Doing this with regexes is slow, though.. Here's a more direct version (seems about 15x faster than using regular expressions):
public static void find(String haystack, String tokens, int windowLen) {
char[] tokenChars = tokens.toCharArray();
int hayLen = haystack.length();
int pos = 0;
nextPos:
while (pos + windowLen <= hayLen) {
for (char c : tokenChars) {
int i = haystack.indexOf(c, pos);
if (i < 0) return;
if (i - pos >= windowLen) {
pos = i - windowLen + 1;
continue nextPos;
}
}
// match found at pos
System.out.println(pos + ".." + (pos + windowLen - 1) + ": " + haystack.substring(pos, pos + windowLen));
pos++;
}
}
This tested Java program has a commented regex which does the trick:
import java.util.regex.*;
public class TEST {
public static void main(String[] args) {
String s = "ab ab bc a cba";
Pattern p = Pattern.compile(
"# Match 5 char sequences containing: a and b and c\n" +
"(?=[abc]) # Assert first char is a, b or c.\n" +
"(?=.{0,4}a) # Assert an 'a' within 5 chars.\n" +
"(?=.{0,4}b) # Assert an 'b' within 5 chars.\n" +
"(?=.{0,4}c) # Assert an 'c' within 5 chars.\n" +
".{5} # If so, match the 5 chers.",
Pattern.COMMENTS);
Matcher m = p.matcher(s);
while (m.find()) {
System.out.print("Match = \""+ m.group() +"\"\n");
}
}
}
Note that there is another valid sequence S9:13" a cb" in your test data (before the S12:14"cba". Assuming you did not want to match this one, I added an additional constraint to filter it out, which requires that the 5 char window must begin with an a, b or c.

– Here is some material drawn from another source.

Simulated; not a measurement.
{"formula": "ZrCl4", "space_group": "P2/c", "property": "relaxed structure and ground state", "method": {"name": "vdW-DF-cx", "program": "VASP 6.6.1", "in_general": "The crystal is relaxed with density functional theory in VASP, a plane-wave PAW code, using vdW-DF-cx, a nonlocal van der Waals functional, with spin. DFT starts from a learned potential's guess (PET-MAD or PET-OMat) where that lies near the starting structure, and from the starting structure too where the guess goes far. A few collinear magnetic orders are tried wherever a moment survives, and the relaxation keeps the starting symmetry unless such an order lowers it. All this is at 0 K, for perfectly ordered crystals, without zero-point energy, spin–orbit coupling or a Hubbard U. VASP gives the energies, forces and stresses, and our own optimiser moves the atoms and the cell, with the stress corrected for the finite cutoff.", "caveats": ["A structure of 1931 has it as cubic. This is the accepted monoclinic one, with chains of octahedra."]}, "structure": {"cell": {"a": 6.413, "b": 7.528, "c": 6.212, "beta": 107.88}, "sites": [["Zr", "2e", 0, 0.1621, 0.25], ["Cl", "4g", 0.2249, 0.1063, 0.9923], ["Cl", "4g", 0.2519, 0.3592, 0.4773]], "relaxed_in": "vdW-DF-cx", "starting_structure": "a measured one from the Crystallography Open Database", "before_relaxation": {"space_group": "P2/c", "cell": {"a": 6.361, "b": 7.407, "c": 6.256, "beta": 109.3}, "sites": [["Zr", "2e", 0, 0.1641, 0.25], ["Cl", "4g", 0.2263, 0.1076, 0.9978], ["Cl", "4g", 0.2552, 0.3629, 0.4795]]}}, "values": {"volume_Å3_per_atom": 28.54, "density_g_per_cm3": 2.71, "formation_energy_eV_per_atom": -1.974, "band_gap_eV": 3.62, "least_direct_gap_eV": 3.63, "magnetic_order": "none"}, "measured": ["Measured at an unlisted temperature: a = 6.361 Å, b = 7.407 Å, c = 6.256 Å and β = 109.30° (Krebs, Zeitschrift für anorganische und allgemeine Chemie 378, 263, 1970; COD 1537550). The relaxed volume is 2.6% larger. In the measured cell, the relaxed fractional coordinates put every atom within 0.04 Å of its measured place."], "notes_on_the_results": {"notes": ["Relaxed ZrCl₄: space group P2/c, 10 atoms in the primitive cell, 28.54 Å³ per atom, 2.71 g/cm³", "Neighbours: Zr has 6 Cl (2 at 2.32, 2 at 2.50 and 2 at 2.66 Å) [ZrCl₆ octahedron, uneven bonds, angles 80 to 101°]. Cl1 has 2 Zr at 2.50 and 2.66 Å (100° apart). Cl2 has 1 Zr at 2.32 Å. The shortest Zr–Zr distance is 3.95 Å.", "The strongest bonds, judged by their lengths, form chains, and the shortest contact between those is Cl–Cl at 3.76 Å.", "Formation energy: −1.974 eV per atom, from hcp Zr (space group P6_3/mmc) and Cl₂ molecules.", "Magnetism: no moments survive from a start with parallel spins.", "Band gap (vdW-DF-cx): 3.62 eV, indirect, from Γ to a point near k = (0.3, 0, −0.47). The least direct gap is 3.63 eV, at a point near k = (0.34, 0, −0.43). Here k is in the reciprocal axes of the conventional cell."]}, "run_times": {"this_calculation": ["VASP, vdW-DF-cx single point (10 atoms, 16 k-points, spin-polarised, light settings): 51 s on 16 vCPUs (AMD EPYC).", "The learned potential PET-OMat, finite-difference Hessian to precondition DFT's relaxation, 2 runs (10 atoms): 12 to 13 s each on 4 vCPUs (AMD EPYC).", "VASP, vdW-DF-cx relaxation, 2 runs (10 atoms): 2.3 min (72 k-points, 3 steps) and 3.0 min (16 k-points, 5 steps) on 16 vCPUs (AMD EPYC).", "VASP, vdW-DF-cx single point with band energies (10 atoms, 36 k-points, bands at 162 k-points): 2.9 min on 16 vCPUs (AMD EPYC).", "Together these used 2.5 vCPU-hours."]}}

Here is the output from the script:
Match = "ab bc"
Match = "a cba"
Well, one possibility (albeit a completely impractical one) is simply to match against all permutations:
abc..|ab.c.|ab..c| .... etc.
This can be factorised somewhat:
ab(c..|.c.|..c)|a.(bc.|b.c .... etc.
I'm not sure if you can do better with regex.
Pattern p = Pattern.compile("(?:a()|b()|c()|.){5}\\1\\2\\3");
String s = "ab ab bc a cba";
Matcher m = p.matcher(s);
while (m.find())
{
System.out.println(m.group());
}
output:
ab bc
a cb
This is inspired by Recipe #5.7 in Regular Expressions Cookbook. Each back-reference (\1, \2, \3) acts like a zero-width assertion, indicating that the corresponding capturing group participated in the match, even though the group itself didn't consume any characters.
The authors warn that this trick relies on behavior that's undocumented in most flavors. It works in Java, .NET, Perl, PHP, Python and Ruby (original and Oniguruma), but not in JavaScript or ActionScript.